According to the abstract on information spreading in dynamic networks, what constraint must the adversary respect when it rewires the network in every round?
==== Page extract
Technical Report No. 281 - Abstract



Mohamad Ahmadi, Fabian Kuhn, Shay Kutten, Anisur Rahaman Molla and Gopal Pandurangan
The Communication Cost of Information Spreading in Dynamic Networks

This paper investigates the message complexity of distributed information spreading (a.k.a gossip or token dissemination) in adversarial dynamic networks. While distributed computations in dynamic networks have been studied intensively over the last years, almost all of the existing work solely focuses on the time complexity of distributed algorithms.

In information spreading, the goal is to spread k tokens of information to every node on an n-node network. We consider the amortized (average) message complexity of spreading a token, assuming that the number of tokens is large. In a static network, this basic problem can be solved using (asymptotically optimal) O(n) amortized messages per token. Our focus is on token-forwarding algorithms, which do not manipulate tokens in any way other than storing, copying, and forwarding them.

We assume that the dynamic sequence of network graphs is provided by an adaptive worst-case adversary that is aware of the status of all nodes and the algorithm (including the current random choices) and can rewire the network arbitrarily in every round with the constraint that it always keeps the n-node network connected. We present two sets of results depending on how nodes send messages to their neighbors:

1. Local broadcast setting: We show a tight lower bound of Ω(n^2) on the number of amortized local broadcasts, which is matched by the naive flooding algorithm.
2. Unicast: We study the message complexity as a function of the number of dynamic changes in the network. To facilitate this, we introduce a natural complexity measure for analyzing dynamic networks called adversary-competitive message complexity where the adversary pays a unit cost for every topological change. Under this model, it is shown that if k is sufficiently large, we can obtain an optimal amortized message complexity of O(n). We also present a randomized algorithm that achieves subquadratic amortized message complexity when the number of tokens is not large under an oblivious adversary, which is a worst-case adversary that is oblivious to the random choices made by the algorithm. Our analysis of the unicast communication under the adversary-competitive model (which may be of independent interest) is a main contribution of this paper.
========
==== Data for analysis
Computed values

- Ga$_{6}$Te$_{4}$SeS, neutral Te vacancy (site 4 of 4) in a sheet, 60-atom cell: HSE06 height between the outermost atoms 5.742 Å, mean outward shift of the defect site's first shell of neighbours -0.256 Å, largest shift of a host atom 0.639 Å
- Y-Hf-Ni compound YHf$_{2}$Ni$_{9}$ in C2/m, monoclinic, neutral Ni vacancy (site 2 of 3), 36-atom cell: r²SCAN mean outward shift of the defect site's first shell of neighbours 0.018 Å, largest shift of a host atom 0.191 Å
- LiSr3Be3B3O9F4 in R3m, Cl substituting for F (3-fold site), 1 in 8: HSE06 (remark: doubtful: it includes the strain energy of another functional's geometry) substitution energy 4.56 eV
- Y-Ru-Ir compound Y$_{5}$RuIr$_{4}$ in P4/mmm, tetragonal: LDA (remark: doubtful: it includes the strain energy of another functional's geometry) formation energy -0.68 eV per atom
- double perovskite MgLa$_{2}$IrO$_{6}$, (010) facet, 11.2 Å film: HISS (remark: doubtful: this k-mesh is coarse for a metal) ionization energy 5.96 eV
- HfZr2TiN4 in C2/m, (010) surface, 7.9 Å film: PBEsol work function 3.19 eV
- Mn6GeSn in Pm-3: PBEsol+DMFT largest lasting moment of a d shell in the paramagnet 3.433 μB, largest instantaneous moment of a d shell 3.605 μB
- L12 AuCu3 in Pm-3m, Re substituting for Au, 1 in 8: HSE06 substitution energy 2.56 eV
- InAlP$_{2}$ (indium aluminum phosphide) in Pmm2, orthorhombic, neutral Cu at an interstitial site, 24-atom cell: PBEsol largest shift of a host atom 0.099 Å
- LaY2In3 in P4/mmm: PBEsol volume 26.6 Å³ per atom
- GeBi2Te4 in R-3m, Re substituting for Bi, 1 in 8: PET-OMat-S (machine-learned potential) (remark: doubtful: it includes the strain energy of another functional's geometry) substitution energy 2.21 eV
- ZrMoN$_{2}$ (zirconium molybdenum nitride) in Pnma, orthorhombic, (010) facet, 4.5 Å film: r²SCAN density of states within about 0.2 eV of the Fermi level 0.576 states/eV per atom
========
→ Reply to the exercise: It must always keep the n-node network connected.